T5.2 -- Idle Manager

sudo cp systemd/ai-idle-manager.service /etc/systemd/system/
sudo cp systemd/ai-idle-manager.timer /etc/systemd/system/
sudo systemctl daemon-reload
sudo systemctl enable --now ai-idle-manager.timer
systemctl status ai-idle-manager.service
journalctl -u ai-idle-manager -n 20

# Dry-run
python3 scripts/idle_manager.py --once --dry-run

T5.3 -- Log Verification

ls -la /srv/ai/logs/
docker logs ai-gateway --tail 10
docker logs ai-whisper --tail 10
docker logs ai-supervisor --tail 10

Phase 6: Stress / Stability

T6.1 -- Memory Monitoring Under Load

watch -n 1 'grep -E "MemTotal|MemAvailable|SwapFree" /proc/meminfo'
# During Wan 2.1 generation, MemAvailable should not drop below ~20 GB
# SwapFree should stay near SwapTotal (no significant swap usage)

T6.2 -- Thermal Monitoring

watch -n 5 'nvidia-smi --query-gpu=temperature.gpu,utilization.gpu,power.draw --format=csv'
# Temperature should stay below 80C

T6.3 -- Container Restart Recovery

docker kill ai-whisper
sleep 10
docker compose ps whisper    # expect: restarting or running
curl -s http://localhost:8080/services/status | python3 -m json.tool

Phase 7: Benchmark Matrix (Concurrent Workload Pairs)

These tests validate that specific service combinations run correctly when sharing the single GPU. Run each pair and record:

  • Total wall-clock time
  • Peak MemAvailable drop during execution
  • Whether SwapFree decreased (any swap = fail on UMA)
  • Whether either job errored

B7.1 -- Whisper + TTS (light + medium)

# Expected: both run concurrently, total time ~ max(whisper, tts)
# Memory: ~3-5 GB combined
time (
  curl -X POST http://localhost:8080/api/v1/whisper/transcribe \
    -F "audio=@/tmp/test_tone.wav" -o /tmp/b71_whisper.json &
  curl -X POST http://localhost:8080/api/v1/tts/synthesize \
    -H "Content-Type: application/json" \
    -d '{"text": "Benchmark seven point one test phrase for timing."}' \
    -o /tmp/b71_tts.json &
  wait
)
cat /tmp/b71_whisper.json /tmp/b71_tts.json | python3 -m json.tool
grep -E "MemAvailable|SwapFree" /proc/meminfo

B7.2 -- TTS + LivePortrait (medium + medium)

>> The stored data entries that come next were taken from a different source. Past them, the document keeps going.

Relaxed structures: Mo6PtAl

In Mo6PtAl, one Al atom in 4 was replaced by Si or Zn. All runs used one cell of 32 atoms, in which the atoms and the lattice relaxed.

Si substituting for Al in Mo6PtAl (Pm-3), 1 in 4, relaxed in PBE (Quantum ESPRESSO):
{"group": "Im-3", "cell": {"a": 9.953}, "sites": [["Al", "6b", 0, 0, 0.5], ["Mo", "24g", 0, 0.1223, 0.248], ["Mo", "24g", 0, 0.3776, 0.2502], ["Pt", "8c", 0.25, 0.25, 0.25], ["Si", "2a", 0, 0, 0]]}

Zn substituting for Al in Mo6PtAl (Pm-3), 1 in 4, relaxed in PBE (Quantum ESPRESSO):
{"group": "Im-3", "cell": {"a": 9.964}, "sites": [["Al", "6b", 0, 0, 0.5], ["Mo", "24g", 0, 0.1224, 0.2503], ["Mo", "24g", 0, 0.3773, 0.25], ["Pt", "8c", 0.25, 0.25, 0.25], ["Zn", "2a", 0, 0, 0]]}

# Expected: serialized by gpu_medium_sem (concurrency=1)
# Total time ~ tts_time + liveportrait_time
# Memory: peak ~5-7 GB (not additive since serialized)
time (
  curl -X POST http://localhost:8080/api/v1/tts/synthesize \
    -H "Content-Type: application/json" \
    -d '{"text": "Benchmark seven point two."}' \
    -o /tmp/b72_tts.json &
  curl -X POST http://localhost:8080/api/v1/liveportrait/animate \
    -F "source_image=@/tmp/test_face.png" \
    -F "driving_video=@/tmp/test_driving.mp4" \
    -o /tmp/b72_lp.json &
  wait
)
grep -E "MemAvailable|SwapFree" /proc/meminfo

B7.3 -- LivePortrait + Lip-sync (medium + medium)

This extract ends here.